Quantifying Ambiguity in Categorical Annotations: A Measure and Statistical Inference Framework
Christopher Klugmann, Daniel Kondermann
TL;DR
This paper tackles the challenge of quantifying aleatoric uncertainty in categorical annotations by introducing a novel ambiguity measure amb(q) that explicitly accounts for a 'can't solve' option and annotator disagreement. Grounded in quadratic entropy, amb(q) partitions uncertainty into solvability and category indistinguishability, and is extended by a normalized variant tilde{amb}(q) for consistent interpretation across settings. The authors develop a complete statistical framework under a Dirichlet–multinomial model, deriving closed-form moments for amb and tilde{amb} and outlining posterior sampling to quantify epistemic uncertainty about ambiguity. They compare their measures to a literature baseline amb_0, demonstrate estimation bias and consistency of frequentist plug-in estimators, and illustrate practical utility for dataset quality assessment, stratified benchmarking, and active learning. The framework provides actionable, probability-valued signals for annotator agreement and task difficulty, while remaining interpretable and extensible to richer models in future work.
Abstract
Human-generated categorical annotations frequently produce empirical response distributions (soft labels) that reflect ambiguity rather than simple annotator error.

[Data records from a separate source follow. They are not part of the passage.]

"above_valence_band_eV": 13.43, "below_conduction_band_eV": 2.08}], "capture_of_a_carrier": {"charge_before": 2, "captures": "electron", "zero_phonon_line_eV": 8.15, "relaxation_energy_eV": 1.77, "mean_phonon_energy_meV": 92, "huang_rhys_factor": 19.1, "classical_barrier_to_nonradiative_capture_eV": 5.75, "emission_peak_if_radiative_eV": 6.38, "emission_width_at_300_K_eV": 0.98}}}}, "agreement": "The functionals r²SCAN, HSE06 and DD-RSH-CAM agree that this defect can turn positive (a donor level) or negative (an acceptor level), and that it is stable at a charge of +2, +1, 0, −1 and −2. A level counts here however deep it is, and needn't dope the crystal. Of the levels that can be compared, (−1/−2) differs most: r²SCAN, HSE06 and DD-RSH-CAM put it 96%, 96% and 87% of the way up their gaps, and differ by 9% of the gap. These results aren't independent: the hybrids start from r²SCAN's structures and spins, or from each other's, and try no other charge, and r²SCAN takes HSE06's band edges.", "formation_energy_from_the_elements_in_mid_gap": {"about": "The guest comes from its element at 0 K, and any atom that it replaces returns to its own, so no compound limits their chemical potentials. The Fermi level is in the middle of HSE06's gap, and each method has its own lowest charge there. The elements have r²SCAN's structures and magnetic orders in each method, but for weak moments and moves worth under 0.05 eV, and any change that r²SCAN found in a larger supercell is added in each. Unless it's noted otherwise, the r²SCAN and rev-vdW-DF2 values are VASP's, shifted by our DFT code's difference from it on single points in r²SCAN. The HSE06 value comes from the same code and supercells as its levels, with no dispersion forces. The rev-vdW-DF2 value comes from single points in VASP on r²SCAN's structures and spins, at each charge within 0.5 eV of the lowest in r²SCAN. HSE06's and rev-vdW-DF2's formation energies haven't been checked against measurements. HSE06's value rests on elemental Ta, and a hybrid is poorly suited to a metal with partly filled d bands. The shift of VASP's values is 0.26 eV downwards.", "r²SCAN": {"program": "VASP, shifted towards our 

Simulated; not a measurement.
{"formula": "Cs3IrCl7", "space_group": "P4/mbm", "property": "altermagnetism and spin splitting", "method": {"name": "r²SCAN+rVV10", "program": "dft", "known_error": "Its classing of a given order agreed with a second analysis for all 137 antiferromagnets in our tests, so it is as sure as the calculated order and structure."}, "notes": ["These values belong to the calculated collinear order, which may well not be the real one, and another order would have others.", "In the calculated order, spins are opposed in half of the Ir–Ir pairs at 6.97 Å and in all at 7.08 Å. The real crystal's pattern can be another.", "The values leave out spin–orbit coupling.", "The remaining notes are on the crystal's structure and ground state.", "Without a U, the gap in r²SCAN+rVV10 of a compound with moments on an open d shell can be several times too narrow.", "The magnetic orders were compared without spin–orbit coupling, which is strong on Ir, and can change which is lowest.", "r²SCAN+rVV10 can choose the wrong magnetic order, or give one to a crystal that really has none."], "caution": "The crystal's structure or ground state is in some doubt; see the notes after the results.", "structure": {"cell": {"a": 9.854, "c": 7.08}, "sites": [["Cs", "2a", 0, 0, 0], ["Cs", "4h", 0.1799, 0.6799, 0.5], ["Ir", "2d", 0, 0.5, 0], ["Cl", "2b", 0, 0, 0.5], ["Cl", "4g", 0.1689, 0.6689, 0], ["Cl", "8k", 0.3828, 0.8828, 0.2308]], "relaxed_in": "r²SCAN+rVV10", "starting_structure": "a calculated one from the Alexandria database"}, "values": {"is_altermagnet": false, "largest_spin_moment_within_a_sphere_μB": 0.54, "best_other_order_less_best_altermagnet_meV_per_magnetic_atom": -5.7}, "ground_state": {"method": "r²SCAN+rVV10", "program": "dft", "energy_above_hull_meV_per_atom": 32, "magnetic_order": "antiferromagnetic"}, "notes_on_the_results": {"notes": ["It isn't an altermagnet, since a translation takes one spin's atoms to the other's, which makes the two spins' bands the same at every k-point. Of the orders that were searched, the best altermagnet lies 5.7 meV per Ir higher. That compares the best order of each sort on the structure and k-points of the search's rougher runs, and so leaves out what each gains by relaxing.", "The remaining notes are on the crystal's structure and ground state.", "The ground state's band edges weren't searched for again with spin–orbit coupling, so its gap with that may be too wide.", "Spin–orbit coupling takes the ground state's largest spin moment from 0.54 to 0.33 μB."]}}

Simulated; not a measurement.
{"step": "Si2* → 2 Si*", "face": "C54-TiSi₂(111)", "about": "Part of a survey of atoms and small clusters of C, B, Si and P, some with N or O, which a precursor or co-reactant might leave in the thermal atomic layer deposition of TiSi2 on itself. The slab was cut from the crystal at rev-vdW-DF2's lattice (a = 4.805, b = 8.267, c = 8.541 Å), and is 6.9 Å thick, with its lowest 42% of atoms held and Si outermost. In rev-vdW-DF2 it had the lowest surface energy of 26 endings of 9 low-index faces that aren't polar, each in its smallest cell, at chemical potentials midway between those of the film's equilibria with its two neighbouring solids. In rev-vdW-DF2's tests of this slab with Cl, CO and an adatom, a finer k-mesh than the energies' moved an energy of adsorption by up to 0.01 eV (1.1%), a wider cell (where the site was the same) by 0.006 eV (0.5%), and more held layers by 0.04 eV (3.5%), where the percentages are of those energies' mean size. The film is taken to be this form of the crystal, though it may grow in another, or be amorphous.", "method": "Plane-wave PAW DFT in our DFT code. rev-vdW-DF2 made the structures and vibrations, from starts that learned potentials proposed, and r²SCAN+rVV10, optB88-vdW and RPBE are single points on those structures. optB88-vdW is close kin to rev-vdW-DF2, so their agreement shows little, and RPBE has no dispersion, so it binds large fragments too weakly. A star marks what is adsorbed. Each fragment is alone in its cell on a clean face, where a film that grows is crowded and rough. Energies are electronic, with no zero-point energy unless they say so. The slab is Ti24Si48, with its lowest 30 atoms held, in a cell of 1.36 nm² by 22.5 Å, with a dipole correction. Its k-mesh is 2×2 shifted for structures and 3×3 for energies, which are extrapolated from a Gaussian smearing of 0.2 eV. Each energy had a search for lower electronic states. rev-vdW-DF2's also tested for a magnet, and the other methods have spin only where it found one. Reactants and products are each at their lowest found, and apart, from runs that aren't among those timed here. Atoms count as bonded within 1.22 times the sum of their covalent radii plus 0.1 Å, and hollows of different stacking aren't told apart.", "search": "The learned potential PET-MAD began 18 scans and 40 guesses with the bonds half made, and refined the lowest, which it also tried at 24 other places. Another learned potential climbed from 32 copies of the lowest tops. DFT tried 3 of the lowest paths, and a lower one may exist. Moves between sites and conformers are taken to be faster than the step. One calculator jumped between all these structures, which is the likely cause of any warning on its trajectory's energy.", "known_errors": ["Against 15 barriers of small molecules on Ru, Rh, Ir and NiAl, derived from measurements (three are those of functionals that match molecular beams, one of them RPBE), the mean absolute error was 0.41 eV (46% of the mean size) in rev-vdW-DF2, 0.50 (55%) in r²SCAN+rVV10, 0.35 (39%) in optB88-vdW and 0.16 (18%) in RPBE. On average rev-vdW-DF2 put the 7 from the gas 0.56 eV (77%) too low, the 5 splittings on the surface 0.29 eV (31%) too low and the 3 recombinations 0.28 eV (22%) too high. In rev-vdW-DF2, 29 differences between them of over 0.2 eV (0.87 on average) were 58% off, and 86% had the right sign. So rev-vdW-DF2 missed our pass mark (0.2 eV and 25%, with differences under 50% off and 85% right in sign). RPBE met it. Trends between faces are barely tested. No measured case had a halogen, a precursor or a large ligand, or was on Mo or a silicide.", "No measured case had B, Si, P, a bare cluster or a C–C scission, and the error in an energy of formation grows with each atom.", "A random 162 steps were searched again on PET-MAD alone, about three times as hard and from another seed. In rev-vdW-DF2 its top was over 0.1 eV lower (about 14% of a typical barrier) in 24, and that much higher in 11. Only 10 of the lower ones were converged saddles that lead to the products, and those were at most 0.5 eV lower.", "As a test of the program alone, VASP made r²SCAN+rVV10 single points on the same structures for 83 steps of smaller fragments without spin. Its barriers differed from our DFT code's by a mean 0.003 eV (0.5% of their mean size), and by at most 0.01."], "outcome": "The top is a saddle that was converged on DFT's forces, with a negative curvature along its mode. DFT relaxations from its two sides gave the structures before and after it.", "top_above_the_reactants_eV": {"rev-vdW-DF2": 0.56, "r²SCAN+rVV10": 0.63, "optB88-vdW": 0.59, "RPBE": 0.52, "range": "0.11 eV, 19% of their mean size (0.07 eV without RPBE)"}, "reaction_energy_eV": {"rev-vdW-DF2": 0.43, "r²SCAN+rVV10": 0.38, "optB88-vdW": 0.39, "RPBE": 0.35, "range": "0.08 eV, 21% of their mean size (0.05 eV without RPBE)", "signs": "agree"}, "rates": {"about": "By transition-state theory, at kT/h over the highest in free energy of the top and the two sides, with no tunnelling, diffusion or count of equivalent paths. Where two fragments meet, a constant is per site, and is to be multiplied by both coverages. The adsorbate's atoms vibrate harmonically on a rigid slab, with imaginary modes and those under 50 cm⁻¹ raised to that, which understates the entropy of what is loosely bound.", "°C": [200, 300, 400], "forward": {"rev-vdW-DF2_zero_point_change_to_the_top_eV": -0.02, "rev-vdW-DF2_prefactor_over_the_top_at_300_°C_per_s": "5.6e+12", "log10_rate_constant_per_s": {"rev-vdW-DF2": [7.0, 8.0, 8.8], "r²SCAN+rVV10": [6.2, 7.4, 8.2], "optB88-vdW": [6.7, 7.7, 8.5], "RPBE": [7.4, 8.3, 9.0], "range": [1.2, 0.9, 0.8], "range_without_RPBE": [0.8, 0.6, 0.6]}}, "backward": {"rev-vdW-DF2_zero_point_change_to_the_top_eV": -0.02, "rev-vdW-DF2_prefactor_over_the_top_at_300_°C_per_s": "7.5e+12", "log10_rate_constant_per_s": {"rev-vdW-DF2": [11.7, 11.9, 12.1], "r²SCAN+rVV10": [10.4, 10.8, 11.2], "optB88-vdW": [10.9, 11.3, 11.5], "RPBE": [11.2, 11.5, 11.7], "range": [1.3, 1.1, 0.9], "range_without_RPBE": [1.3, 1.1, 0.9]}}}, "in_rev-vdW-DF2": {"apart": {"Si2*": "Si to 2 Si and 2 Ti (×2)", "Si*": "Si to 3 Si and 2 Ti"}, "along_the_path": {"before": {"eV_against_the_top_on_the_structures_mesh": -0.16, "parting_Si1–Si2_Å": 2.46, "bonded": "Si to 2 Si and 2 Ti; Si to 3 Si and 2 Ti"}, "top": {"eV_against_the_top_on_the_structures_mesh": 0.0, "parting_Si1–Si2_Å": 3.0, "bonded": "Si to 3 Si and 2 Ti (×2)"}, "after": {"eV_against_the_top_on_the_structures_mesh": -0.02, "parting_Si1–Si2_Å": 3.53, "bonded": "Si to 3 Si and 2 Ti (×2)"}}, "at_the_top": {"bonds_to_the_slab_Å": {"Si1–Si(s)": [2.46, 2.57, 2.67], "Si1–Ti(s)": [2.79, 2.81], "Si2–Si(s)": [2.37, 2.41, 2.43], "Si2–Ti(s)": [2.72, 3.12]}, "bader_charge_e": -0.23, "bader_charges_e": {"Si1": -0.11, "Si2": -0.12}, "work_function_eV": {"clean": 4.68, "with_it": 4.79}, "d_band_centre_of_the_bonded_atoms_when_clean_eV": 1.08, "largest_move_of_a_slab_atom_Å": 0.95, "wavenumbers_cm-1": "66 173 180 244 249 295", "structure_Å": "Si1 0.00 0.00 0.74; Si2 0.90 2.86 0.99; Ti(s) -0.89 -0.13 -1.90; Ti(s) 2.07 -0.82 -0.97; Si(s) 1.02 1.45 -0.97; Si(s) 0.48 -2.53 0.02; Si(s) -2.30 0.99 0.14; Ti(s) 2.01 3.75 -1.78; Ti(s) -0.99 2.96 -0.97; Si(s) 0.35 5.08 0.16; Si(s) 3.08 2.22 0.32"}}, "doubts": ["Some of these results are doubtful; see the notes after them."], "notes_on_the_results": {"doubts": ["Si* moves an atom of the slab by 0.77 Å, so it doesn't simply lie on the face as that was cut.", "On a rigid slab the saddle has no imaginary mode, so its lowest one is left out of the rates.", "The top moves an atom of the slab by 0.95 Å, so it doesn't simply lie on the face as that was cut."]}, "run_times": ["a search for a fragment's poses with the learned potential PET-MAD (74 atoms): 102 s on 16 vCPUs (AMD EPYC).", "a search for a step's saddles with the learned potential PET-MAD (74 atoms): 703 s on 16 vCPUs (Intel Xeon).", "rev-vdW-DF2 search for a saddle and its ends in our DFT code, with the learned potential PET-MAD choosing the steps, 2 runs (74 atoms): 349 s each on 16 vCPUs (AMD EPYC, Intel Xeon).", "rev-vdW-DF2 relaxation of a slab in our DFT code (72 atoms): 25 s on 16 vCPUs (AMD EPYC).", "rev-vdW-DF2 single point on a slab in our DFT code, with a search for lower electronic states, 3 runs (72 to 74 atoms): 15 to 176 s each on 16 vCPUs (AMD EPYC).", "r²SCAN+rVV10 single point on a slab in our DFT code, with a search for lower electronic states, 2 runs (72 to 74 atoms): 68 to 363 s each on 16 vCPUs (AMD EPYC, Intel Xeon).", "optB88-vdW single point on a slab in our DFT code, with a search for lower electronic states, 2 runs (72 to 74 atoms): 23 to 52 s each on 16 vCPUs (AMD EPYC, Intel Xeon).", "RPBE single point on a slab in our DFT code, with a search for lower electronic states, 2 runs (72 to 74 atoms): 31 to 53 s each on 16 vCPUs (AMD EPYC, Intel Xeon).", "searches for saddles and their ends with a learned potential, and not DFT (74 atoms): 25 s on one shared H100.", "rev-vdW-DF2 force constants of an adsorbate by finite differences in our DFT code (74 atoms): 105 s on 16 vCPUs (AMD EPYC)."]}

We introduce an ambiguity measure that maps a discrete response distribution to a scalar in the unit interval, designed to quantify aleatoric uncertainty in categorical tasks. The measure bears a close relationship to quadratic entropy (Gini-style impurity) but departs from those indices by treating an explicit "can't solve" category asymmetrically, thereby separating uncertainty arising from class-level indistinguishability from uncertainty due to explicit unresolvability. We analyze the measure's formal properties and contrast its behavior with a representative ambiguity measure from the literature. Moving beyond description, we develop statistical tools for inference: we propose frequentist point estimators for population ambiguity and derive the Bayesian posterior over ambiguity induced by Dirichlet priors on the underlying probability vector, providing a principled account of epistemic uncertainty. Numerical examples illustrate estimation, calibration, and practical use for dataset-quality assessment and downstream machine-learning workflows.